And so ’Nur ein viertelsstündchen’ and ‘Aventüre 1’ float around the early pastoral beauty of early Kraftwerk, while also echoing with the gentle side of Neu! and Cluster’s magical appeal. ‘Tanz mit mir’ moves towards the regimented and robotic, ‘The Man-Machine’ and ’Schaufensterpuppen’ neck of the laboratory.
By the time ‘Eins null eins eins null’ rolls up, (numbers!) you get the impression that Fred und Luna are almost willing a new Kraftwerk album into existence. It’s only amplified by ‘Wir atmen digital’ with its 8-bit intonations and electro-clave rhythms dancing across the stereo field.
It strays from its Kraftwerk brief enough to keep it varied and not too monomaniacal with ‘Es ist so schön’ with its schlager girl/boy vocals, while the piano piece ‘Sommer’ has Roedelius all over it. ’Morgen’, another pastoral moment, is like an electronic U2 doing ‘With Or Without You’ with the advantage of not being U2.

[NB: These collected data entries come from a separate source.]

First-principles data

## SiMe3(NEt2) adsorbed on Si(100)-(2×1), with one OH and one H on each dimer, and every OH on the same side of the row, associative (non-dissociative) adsorption at 0.85 nm⁻²
r2SCAN+rVV10 results
adsorption-induced deformation energy of the surface: 0.15 eV
ΔE_def of the adsorbate: 0.07 eV
adsorbate-slab interaction energy, excluding deformation energies: -1.05 eV
nonlocal dispersion component of E_ads: -0.44 eV

## CO2 adsorbed on bare bixbyite In2O3(111), coverage 0.56 per nm², intact
r2SCAN+rVV10 results
adsorption-induced deformation energy of the surface: 0.72 eV
ΔE_def of the adsorbate: 2.52 eV
adsorbate-slab interaction energy, excluding deformation energies: -4.06 eV
nonlocal dispersion component of E_ads: -0.19 eV
ΔZPE of adsorption: 0.05 eV
harmonic wavenumber of the highest-frequency adsorbate mode: 1806 cm⁻¹

## ClF3 adsorbate on β-phase Si3N4(0001) with 6.0 F and 6.0 NH per nm², associative (non-dissociative) adsorption at 0.67 nm⁻²
r2SCAN+rVV10 results
adsorption-induced deformation energy of the surface: 0.03 eV
ΔE_def of the adsorbate: 0.02 eV
adsorbate-slab interaction energy, excluding deformation energies: -0.46 eV
nonlocal dispersion component of E_ads: -0.18 eV
ΔZPE of adsorption: 0.02 eV
harmonic wavenumber of the highest-frequency adsorbate mode: 746 cm⁻¹

## GaEt3 adsorbed on bare cubic TaN(100), distorted, associative (non-dissociative) adsorption at 0.65 nm⁻²
r2SCAN+rVV10 results
remark: the thin slab distorts; the surface is metastable, as it has a lower form
adsorption-induced deformation energy of the surface: 0.15 eV
ΔE_def of the adsorbate: 0.72 eV
adsorbate-slab interaction energy, excluding deformation energies: -2.83 eV
nonlocal dispersion component of E_ads: -0.77 eV

## acetic acid adsorbed on aminated monoclinic HfO2(001), with 3.8 bridging NH2 and 3.8 bridging OH per nm², associative (non-dissociative) adsorption at 0.95 nm⁻²
r2SCAN+rVV10 results
remark: the surface is metastable, as it has a lower form; at best metastable, as a reacted form is lower in r2SCAN+rVV10; a bond of the surface opens
adsorption-induced deformation energy of the surface: 2.54 eV
ΔE_def of the adsorbate: 2.81 eV
adsorbate-slab interaction energy, excluding deformation energies: -6.54 eV
nonlocal dispersion component of E_ads: -0.35 eV

## H2O2 adsorbed on the clean anatase TiO2(101) surface, associative (non-dissociative) adsorption at 0.86 nm⁻²
r2SCAN+rVV10 results
adsorption-induced deformation energy of the surface: 0.24 eV
ΔE_def of the adsorbate: 0.09 eV
adsorbate-slab interaction energy, excluding deformation energies: -1.42 eV
nonlocal dispersion component of E_ads: -0.17 eV
ΔZPE of adsorption: 0.08 eV
harmonic wavenumber of the highest-frequency adsorbate mode: 3575 cm⁻¹

## BCl3 on F-terminated monoclinic ZrO2(-111), 18.0 F per nm², associative (non-dissociative) adsorption at 0.75 nm⁻²
r2SCAN+rVV10 results
remark: the surface is metastable, as it has a lower form; a bond of the surface opens
adsorption-induced deformation energy of the surface: 3.01 eV
ΔE_def of the adsorbate: 1.88 eV
adsorbate-slab interaction energy, excluding deformation energies: -5.33 eV
nonlocal dispersion component of E_ads: -0.46 eV
ΔZPE of adsorption: 0.04 eV
harmonic wavenumber of the highest-frequency adsorbate mode: 995 cm⁻¹

## ethylene glycol adsorbed on bare Cu(111), associative (non-dissociative) adsorption at 1.14 nm⁻²
r2SCAN+rVV10 results
adsorption-induced deformation energy of the surface: 0.05 eV
ΔE_def of the adsorbate: 0.07 eV
adsorbate-slab interaction energy, excluding deformation energies: -0.92 eV
nonlocal dispersion component of E_ads: -0.33 eV

## GaCl3/C54-TiSi2(001) adsorption system with a bare substrate, associative (non-dissociative) adsorption at 0.64 nm⁻²
r2SCAN+rVV10 results
remark: the thin slab distorts; the surface is metastable, as it has a lower form; at best metastable, as a reacted form is lower in r2SCAN+rVV10
adsorption-induced deformation energy of the surface: 0.29 eV
ΔE_def of the adsorbate: 1.93 eV
adsorbate-slab interaction energy, excluding deformation energies: -5.53 eV
nonlocal dispersion component of E_ads: -0.39 eV
ΔZPE of adsorption: 0.01 eV
harmonic wavenumber of the highest-frequency adsorbate mode: 424 cm⁻¹

## CO adsorbate on bixbyite Y2O3(111) bearing 3.1 bridging F per nm² from fluorination, associative (non-dissociative) adsorption at 0.52 nm⁻²
r2SCAN+rVV10 results
adsorption-induced deformation energy of the surface: 0.02 eV
ΔE_def of the adsorbate: 0.00 eV
adsorbate-slab interaction energy, excluding deformation energies: -0.46 eV
nonlocal dispersion component of E_ads: -0.10 eV
ΔZPE of adsorption: 0.04 eV
harmonic wavenumber of the highest-frequency adsorbate mode: 2217 cm⁻¹

## Hf(OEt)4 adsorbed on hydroxylated α-Al2O3(0001), with 15.3 bridging OH per nm², associative (non-dissociative) adsorption at 0.73 nm⁻²
r2SCAN+rVV10 results
adsorption-induced deformation energy of the surface: 0.53 eV
ΔE_def of the adsorbate: 0.77 eV
adsorbate-slab interaction energy, excluding deformation energies: -3.31 eV
nonlocal dispersion component of E_ads: -0.81 eV

## TiF4 adsorbed on bare TiN(100), coverage 0.86 per nm², intact
r2SCAN+rVV10 results
adsorption-induced deformation energy of the surface: 0.65 eV
ΔE_def of the adsorbate: 3.56 eV
adsorbate-slab interaction energy, excluding deformation energies: -7.87 eV
nonlocal dispersion component of E_ads: -0.42 eV
ΔZPE of adsorption: 0.03 eV
harmonic wavenumber of the highest-frequency adsorbate mode: 700 cm⁻¹

## CF2 on the (101) surface of α-cristobalite SiO2 carrying 4.9 Si–CH3 groups per nm², associative (non-dissociative) adsorption at 0.61 nm⁻²
r2SCAN+rVV10 results
remark: at best metastable, as a reacted form is lower in r2SCAN+rVV10
adsorption-induced deformation energy of the surface: 0.03 eV
ΔE_def of the adsorbate: 0.00 eV
adsorbate-slab interaction energy, excluding deformation energies: -0.23 eV
nonlocal dispersion component of E_ads: -0.14 eV
ΔZPE of adsorption: 0.03 eV
harmonic wavenumber of the highest-frequency adsorbate mode: 1208 cm⁻¹

## CoCp(CO)2 adsorbed on bare Ti(0001), associative (non-dissociative) adsorption at 0.84 nm⁻²
r2SCAN+rVV10 results
remark: partly dissociated, with a bond stretched by over 18%; may include a change of the slab's magnetic state; the slab's magnetism is unchecked; the slab's magnetism is probably much exaggerated
adsorption-induced deformation energy of the surface: 1.01 eV
ΔE_def of the adsorbate: 10.24 eV
adsorbate-slab interaction energy, excluding deformation energies: -18.97 eV
nonlocal dispersion component of E_ads: -0.84 eV

## Hf(NEtMe)4 adsorbed on bare Ir(111), associative (non-dissociative) adsorption at 0.63 nm⁻²
r2SCAN+rVV10 results
adsorption-induced deformation energy of the surface: 0.41 eV
ΔE_def of the adsorbate: 3.43 eV
adsorbate-slab interaction energy, excluding deformation energies: -7.59 eV
nonlocal dispersion component of E_ads: -1.73 eV

## SiH3(NEt2) adsorbed on bare W(110), associative (non-dissociative) adsorption at 0.88 nm⁻²
r2SCAN+rVV10 results
adsorption-induced deformation energy of the surface: 0.20 eV
ΔE_def of the adsorbate: 2.24 eV
adsorbate-slab interaction energy, excluding deformation energies: -6.25 eV
nonlocal dispersion component of E_ads: -0.72 eV

## N2H4 adsorbed on freestanding graphene, associative (non-dissociative) adsorption at 0.77 nm⁻²
r2SCAN+rVV10 results
adsorption-induced deformation energy of the surface: 0.00 eV
ΔE_def of the adsorbate: -0.01 eV
adsorbate-slab interaction energy, excluding deformation energies: -0.22 eV
nonlocal dispersion component of E_ads: -0.12 eV
ΔZPE of adsorption: 0.02 eV
harmonic wavenumber of the highest-frequency adsorbate mode: 3547 cm⁻¹

## AlCl3 adsorbed on the clean Ni(111) surface, associative (non-dissociative) adsorption at 1.20 nm⁻²
r2SCAN+rVV10 results
remark: at best metastable, as a reacted form is lower in r2SCAN+rVV10
adsorption-induced deformation energy of the surface: 0.11 eV
ΔE_def of the adsorbate: 1.45 eV
adsorbate-slab interaction energy, excluding deformation energies: -3.78 eV
nonlocal dispersion component of E_ads: -0.50 eV
ΔZPE of adsorption: 0.00 eV
harmonic wavenumber of the highest-frequency adsorbate mode: 528 cm⁻¹

## N2 on the AlN(0001) surface with 3/4 ML NH2 and 1/4 ML NH3 on the top Al atoms, associative (non-dissociative) adsorption at 1.00 nm⁻²
r2SCAN+rVV10 results
remark: the slab has an unscreened polarization field
adsorption-induced deformation energy of the surface: 0.00 eV
ΔE_def of the adsorbate: 0.00 eV
adsorbate-slab interaction energy, excluding deformation energies: -0.11 eV
nonlocal dispersion component of E_ads: -0.08 eV
ΔZPE of adsorption: 0.01 eV
harmonic wavenumber of the highest-frequency adsorbate mode: 2424 cm⁻¹

## WF6 adsorbed on Ge(100)-(2×1), with one H on each dimer atom, coverage 0.78 per nm², intact
r2SCAN+rVV10 results
remark: the gap nearly closes, so it's sensitive to the cell and method
adsorption-induced deformation energy of the surface: 0.00 eV
ΔE_def of the adsorbate: 0.01 eV
adsorbate-slab interaction energy, excluding deformation energies: -0.36 eV
nonlocal dispersion component of E_ads: -0.24 eV

## hexafluorobutadiene adsorbed on bare NiAl(110), associative (non-dissociative) adsorption at 1.08 nm⁻²
r2SCAN+rVV10 results
remark: at best metastable, as a reacted form is lower in r2SCAN+rVV10
adsorption-induced deformation energy of the surface: 0.00 eV
ΔE_def of the adsorbate: 0.06 eV
adsorbate-slab interaction energy, excluding deformation energies: -0.57 eV
nonlocal dispersion component of E_ads: -0.37 eV

## HfF4 adsorbed at the bare (110) facet of RuO2, associative (non-dissociative) adsorption at 0.85 nm⁻²
r2SCAN+rVV10 results
remark: the slab's magnetism is unchecked; the slab's magnetism is probably much exaggerated
adsorption-induced deformation energy of the surface: 0.64 eV
ΔE_def of the adsorbate: 2.93 eV
adsorbate-slab interaction energy, excluding deformation energies: -6.43 eV
nonlocal dispersion component of E_ads: -0.48 eV
ΔZPE of adsorption: 0.04 eV
harmonic wavenumber of the highest-frequency adsorbate mode: 658 cm⁻¹

## aniline adsorbed on hydroxylated hexagonal La2O3(0001), with 10.0 OH per nm², associative (non-dissociative) adsorption at 0.83 nm⁻²
r2SCAN+rVV10 results
remark: one of several forms of this termination; the surface is metastable, as it has a lower form; a bond of the surface opens
adsorption-induced deformation energy of the surface: 0.45 eV
ΔE_def of the adsorbate: 0.06 eV
adsorbate-slab interaction energy, excluding deformation energies: -1.63 eV
nonlocal dispersion component of E_ads: -0.47 eV

## ZrCl4 on the GaN(0001) surface with 3/4 ML NH2 and 1/4 ML NH3 on the top Ga atoms, associative (non-dissociative) adsorption at 0.95 nm⁻²
r2SCAN+rVV10 results
remark: the slab has an unscreened polarization field
adsorption-induced deformation energy of the surface: 2.45 eV
ΔE_def of the adsorbate: 3.24 eV
adsorbate-slab interaction energy, excluding deformation energies: -7.38 eV
nonlocal dispersion component of E_ads: -0.57 eV
ΔZPE of adsorption: 0.03 eV
harmonic wavenumber of the highest-frequency adsorbate mode: 313 cm⁻¹

## atomic F adsorbed on amorphous InGaZnO4 with 6.9 OH per nm², coverage 0.86 per nm²
r2SCAN+rVV10 results
remark: one small patch, and a learned potential made the glass; the surface is metastable, as it has a lower form
adsorption-induced deformation energy of the surface: 2.24 eV
adsorbate-slab interaction energy, excluding deformation energies: -4.83 eV
nonlocal dispersion component of E_ads: -0.20 eV
ΔZPE of adsorption: 0.05 eV
harmonic wavenumber of the highest-frequency adsorbate mode: 517 cm⁻¹

## Hf(MeCp)2Me(OMe) adsorbed on amorphous Si2N2O with 1.7 NH2, 3.4 OH and 3.4 NH per nm², associative (non-dissociative) adsorption at 0.85 nm⁻²
r2SCAN+rVV10 results
remark: one small patch, and a learned potential made the glass; the surface is metastable, as it has a lower form
adsorption-induced deformation energy of the surface: 0.06 eV
ΔE_def of the adsorbate: 0.06 eV
adsorbate-slab interaction energy, excluding deformation energies: -1.19 eV
nonlocal dispersion component of E_ads: -0.65 eV

## B2H6/Si0.5Ge0.5(100) adsorption system, clean p(2×2) substrate with buckled dimers, associative (non-dissociative) adsorption at 0.82 nm⁻²
r2SCAN+rVV10 results
remark: one random arrangement of the alloy
adsorption-induced deformation energy of the surface: 0.06 eV
ΔE_def of the adsorbate: 0.08 eV
adsorbate-slab interaction energy, excluding deformation energies: -0.55 eV
nonlocal dispersion component of E_ads: -0.19 eV

## Sn(NMe2)4 adsorbed on a free monolayer of MoS2, associative (non-dissociative) adsorption at 0.72 nm⁻²
r2SCAN+rVV10 results
adsorption-induced deformation energy of the surface: 0.00 eV
ΔE_def of the adsorbate: 0.14 eV
adsorbate-slab interaction energy, excluding deformation energies: -0.88 eV
nonlocal dispersion component of E_ads: -0.66 eV

## H2 adsorbed at the bare (100) facet of MgO, associative (non-dissociative) adsorption at 0.71 nm⁻²
r2SCAN+rVV10 results
adsorption-induced deformation energy of the surface: 0.00 eV
ΔE_def of the adsorbate: 0.00 eV
adsorbate-slab interaction energy, excluding deformation energies: -0.08 eV
nonlocal dispersion component of E_ads: -0.04 eV
ΔZPE of adsorption: 0.06 eV
harmonic wavenumber of the highest-frequency adsorbate mode: 4346 cm⁻¹

## tricarbonyl(2,3-dimethylbutadiene)ruthenium adsorbed on bare Ru(0001), associative (non-dissociative) adsorption at 0.99 nm⁻²
r2SCAN+rVV10 results
remark: at best metastable, as a reacted form is lower in r2SCAN+rVV10
adsorption-induced deformation energy of the surface: 0.69 eV
ΔE_def of the adsorbate: 2.89 eV
adsorbate-slab interaction energy, excluding deformation energies: -7.73 eV
nonlocal dispersion component of E_ads: -1.12 eV

## NF3 adsorbed on the fluorinated wurtzite ZnO(10-10) surface with a surface F density of 11.9 nm⁻², associative (non-dissociative) adsorption at 0.75 nm⁻²
r2SCAN+rVV10 results
remark: the surface is metastable, as it has a lower form; at best metastable, as a reacted form is lower in r2SCAN+rVV10
adsorption-induced deformation energy of the surface: 0.04 eV
ΔE_def of the adsorbate: 0.01 eV
adsorbate-slab interaction energy, excluding deformation energies: -0.41 eV
nonlocal dispersion component of E_ads: -0.22 eV
ΔZPE of adsorption: 0.03 eV
harmonic wavenumber of the highest-frequency adsorbate mode: 1060 cm⁻¹

## CO adsorbed on the clean Pt(111) surface, associative (non-dissociative) adsorption at 0.94 nm⁻²
r2SCAN+rVV10 results
adsorption-induced deformation energy of the surface: 0.15 eV
ΔE_def of the adsorbate: 0.16 eV
adsorbate-slab interaction energy, excluding deformation energies: -2.42 eV
nonlocal dispersion component of E_ads: -0.17 eV
ΔZPE of adsorption: 0.06 eV
harmonic wavenumber of the highest-frequency adsorbate mode: 1793 cm⁻¹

Büchmuller has coined a couple of new sub-genres to describe his work: elektrokraut and krautelektro, and this is the fourth Fred und Luna album. By taking Kraftwerk and their 1970s underground contemporaries as the blueprint, he’s been able to parlay it into an extended aesthetic output with its own appeal. He’s taken Kraftwerk’s titanium frame and dressed it in different fashions. It might need a metal pole up its arse to stay upright, but it does stand up on its own and looks great, too.